Editor in Chief Harry Mok wrote about growing up on a Chinese vegetable farm for the second issue of Hyphen and has been a volunteer editor since 2004. As a board member of the San Francisco and New York chapters of the Asian American Journalists Association, Harry has recruited and organized events for student members. He holds a master’s degree in journalism from the University of California, Berkeley, where he was also a graduate student instructor in the Asian American Studies Department.

Comments

Comments

My 30 second brainstorm:1). Start putting your kids into theater classes.2). Support local Asian American Theater.3) Form a powerful, angry lobby group that organizes boycotts of sponsors and stages large demonstrations or at least headline-grabbing stunts (pies in studio heads faces, etc) to demand more Asian roles.4). Support independent AA films.5). Make an independent AA film.But how feasible is any of this? will it work? I don't know.
Although supporting Asian American films & theater is great, we need more Asian Americans in mainstream media as well! I mean, we're just as cool or dorky as any one else, and that needs to be portrayed (in a non-stereotypical way) to the rest of the world.
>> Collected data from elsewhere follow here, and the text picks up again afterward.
Simulation summary

Within DFT-HSE06, a neutral As monovacancy (V(As)) (next to 2 Ga and 2 In) in tetragonal In₂GaAl₂As₅ (I4̄m2) (50-atom simulation cell) is found to have a computed largest Eg near the Fermi energy of 1.022 eV, a computed gap between the highest occupied and lowest unoccupied levels of 0.000 eV, a net spin magnetic moment per cell of 1 μB and a maximum local spin moment of 0.106 μB.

| formula | space group | system | functional | remark | result | lab value |
|---|---|---|---|---|---|---|
| Ba5Pd2Sn | Fmmm | - | r²SCAN | - | lattice constant a 12.30 Å; lattice constant b 12.36 Å; lattice constant c 16.01 Å | - |
| In4Sn3O12 | P1 | Mg replacing In (site 3 of 4), 1 in 8 | DFT-LDA | - | net spin moment of the cell 1 μB; largest spin moment on one atom 0.450 μB | - |
| CrCoPt2 | I4/mmm | (100) facet, 5.6 Å film | r²SCAN | not the ground state | computed band gap 0.00 eV | - |
| copper germanium sulfide | Cm | - | HSE | doubtful | computed band gap 0.69 eV | Cu2GeS3 (Cc): band gap 1.59 eV (exciton photoluminescence) |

It would be great to have a cool character on a sitcom who just happens to be Asian American (and not a nerd, martial arts expert, gang member, sex kitten, or dragon lady).
Thanks for the article. For-profit television is the most influential media in the U.S. today, no doubt, and the effects of TV representation (or lack thereof) are no joke.I think the solution is to have more Asian Americans in the television industry--from writers to producers to advertisers to corporate bigwigs who control the cash. That's where the decisions ultimately get made about who and what gets on the small screen.